Passive learning is the opportunity to just listen to or read something of interest, without having to interact with anyone, do drills or exercizes, or answer comprehension questions, or say anything when prompted.It is a tremendous way of learning because;
- you can do it anytime, even, in the case of listening, while doing other chores
- it is relatively stress-free, and usually enjoyable
- you do not have to go to a class or make an appointment with a teacher
- you can choose what to listen to and read
- if you read or listen to a variety of sources on related subjects, you can reinforce your understanding almost effortlessly
- you can tune in and tune out and you will still learn, especially if you blend different sources of similar information
- it is inexpensive
- it is easily controlled by the learner
- technology has made it easier than ever
- you reinforce the power of listening by reading and vice versa
Benny the hyper Irishman has what he terms a “bombshell” of a rant on passive listening. He tell us that
“A whole industry of language learning products is based on something that I have to frankly say that I think is absolute rubbish.

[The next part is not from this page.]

When Ni12AlP3 (No. 123) (at 6 GPa) is calculated with r²SCAN, the electronic density of states near the Fermi level (within about 0.4 eV) is 0.706 states/eV per atom. When Sc2Fe2CSn2 (No. 12) (spins ferromagnetic) is calculated with PBEsol, the electronic density of states near the Fermi level (within about 0.4 eV) is 0.746 states/eV per atom, the near-E_F spin polarization is -2.93 % and the max. atomic spin moment m_s is 0.983 Bohr magnetons. When Y7LuC3N (No. 160) (at 4.5 GPa) is calculated with PBEsol, the electronic density of states near the Fermi level (within about 0.4 eV) is 0.785 states/eV per atom. We ran PBEsol on Ta7Cu6 (No. 166) (+1.5% biaxial strain in the (0001) plane, other dimensions held) and found that its electronic density of states near the Fermi level (within about 0.4 eV) is 0.789 states/eV per atom, its energy relative to the unstrained structure is 9.158 meV per atom and its half-trace of the in-plane stress tensor (compression negative) is 6.619 GPa. When ordered ZrNb2MoSi1.5Ge0.5 (No. 5) is calculated with PBEsol, the electronic density of states near the Fermi level (within about 0.4 eV) is 0.729 states/eV per atom. We ran r²SCAN on Y3IrCuNiAl3 (P-6) and found that its electronic density of states near the Fermi level (within about 0.4 eV) is 0.742 states/eV per atom. We ran HISS on WAs (No. 63) and found that its electronic density of states near the Fermi level (within about 0.4 eV) is 0.359 states/eV per atom. When SrMoO3 (No. 74) (+1.6% biaxial strain in the (001) plane, other dimensions held) is calculated with PBEsol, the electronic density of states near the Fermi level (within about 0.4 eV) is 0.384 states/eV per atom, the energy relative to the unstrained structure is 8.502 meV per atom and the half-trace of the in-plane stress tensor (compression negative) is 6.654 GPa. When MnCu7 (No. 139) (on the lattice of MnPt7) is calculated with r²SCAN, the electronic density of states near the Fermi level (within about 0.4 eV) is 0.361 states/eV per atom and the max. atomic spin moment m_s is 4.225 Bohr magnetons. We ran r²SCAN on LaCuN3 (No. 166) (on the lattice of LaCuO3) and found that its electronic density of states near the Fermi level (within about 0.4 eV) is 0.673 states/eV per atom. We ran PBEsol+SOC on TiAg (No. 227) and found that its electronic density of states near the Fermi level (within about 0.4 eV) is 1.384 states/eV per atom, its max. atomic spin moment m_s is 0.918 Bohr magnetons and its maximum magnitude of the site-projected orbital moment is 0.018 Bohr magnetons. When ordered Ti2InSn2.5Ge0.5 (No. 8) is calculated with r²SCAN, the electronic density of states near the Fermi level (within about 0.4 eV) is 0.456 states/eV per atom. When Mg5Pt6Al (No. 71) is calculated with mBEEF, the electronic density of states near the Fermi level (within about 0.4 eV) is 0.221 states/eV per atom. When Pd3Ni3Ag2AuSn6 (No. 146) (-1% biaxial strain in the (10-10) plane) is calculated with PBEsol, the electronic density of states near the Fermi level (within about 0.4 eV) is 0.356 states/eV per atom, the energy relative to the unstrained structure is 2.054 meV per atom and the half-trace of the in-plane stress tensor (compression negative) is -2.004 GPa. When Mn5Al6 (No. 71) is calculated with r2SCAN+rVV10, the electronic density of states near the Fermi level (within about 0.4 eV) is 0.461 states/eV per atom, the near-E_F spin polarization is -33.60 % and the max. atomic spin moment m_s is 3.138 Bohr magnetons. We ran HSE06 on Ir4Rh4Zn4MgAl3 (P-42m) (remark: doubtful) and found that its electronic density of states near the Fermi level (within about 0.4 eV) is 0.245 states/eV per atom. When BaAlAsPO8 (No. 156) (+3.6% shear strain between [1-100] and [0001]) is calculated with PBEsol, the electronic density of states near the Fermi level (within about 0.4 eV) is 0.525 states/eV per atom, the energy relative to the unstrained structure is 1.526 meV per atom and the τ is 0.997 GPa. When SrLi6Zn4 (No. 187) (on the lattice of SrMg6Zn4) is calculated with HSE06, the electronic density of states near the Fermi level (within about 0.4 eV) is 0.421 states/eV per atom. We ran optB88-vdW on C14 YOs2 (No. 194) and found that its electronic density of states near the Fermi level (within about 0.4 eV) is 0.955 states/eV per atom. When MgCu4P2 (No. 136) is calculated with PBEsol (remark: doubtful), the electronic density of states near the Fermi level (within about 0.4 eV) is 0.146 states/eV per atom. We ran HISS on Fe11Si5 (Pm-3m) and found that its electronic density of states near the Fermi level (within about 0.4 eV) is 0.277 states/eV per atom, its near-E_F spin polarization is -22.56 % and its max. atomic spin moment m_s is 3.224 Bohr magnetons. When La2NiSb (No. 62) (+1% uniaxial strain along [001]) is calculated with r²SCAN, the electronic density of states near the Fermi level (within about 0.4 eV) is 0.744 states/eV per atom, the energy relative to the unstrained structure is 0.459 meV per atom and the axial stress under uniaxial loading (tensile positive) is 0.479 GPa. We ran r²SCAN on RhSn4 (P3121) (at 0.5 GPa) and found that its electronic density of states near the Fermi level (within about 0.4 eV) is 0.284 states/eV per atom. We ran N12 on AgCu3Se2 (No. 12) and found that its electronic density of states near the Fermi level (within about 0.4 eV) is 0.116 states/eV per atom.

Some people swear by it, and yet it rarely ever produces any useful results.
The shocking truth is that passive listening is never going to get you to fluency in a language. What’s even worse is that it won’t even help your ability to understand.”
As he often does, he constructs a straw man situation, that ” a whole industry of language learning” has thousands of people listening to unintelligible language content, and then delivers the shocking truth that this won’t work. He claims that he failed in the oral portion of his recent Geman exam because he had the German radio on in the background while he studied grammar or something. Well what did he expect?I just scanned his article but found very little earth shattering there. Just putting a language on in the background is not going to help all that much. But realistically few learners rely on that to learn. However, passively listening to content that you then can read as a transcript as we do at LingQ, and then listening to that content over and over, is a tremendously powerful way to learn, even if you tune out now and again. The problem with Benny’s article is not so much what he says, but rather the impression he tries to create, that passive listening is brain dead listening, and that we have to find a native speaker to speak to before we can learn. That is simply not true.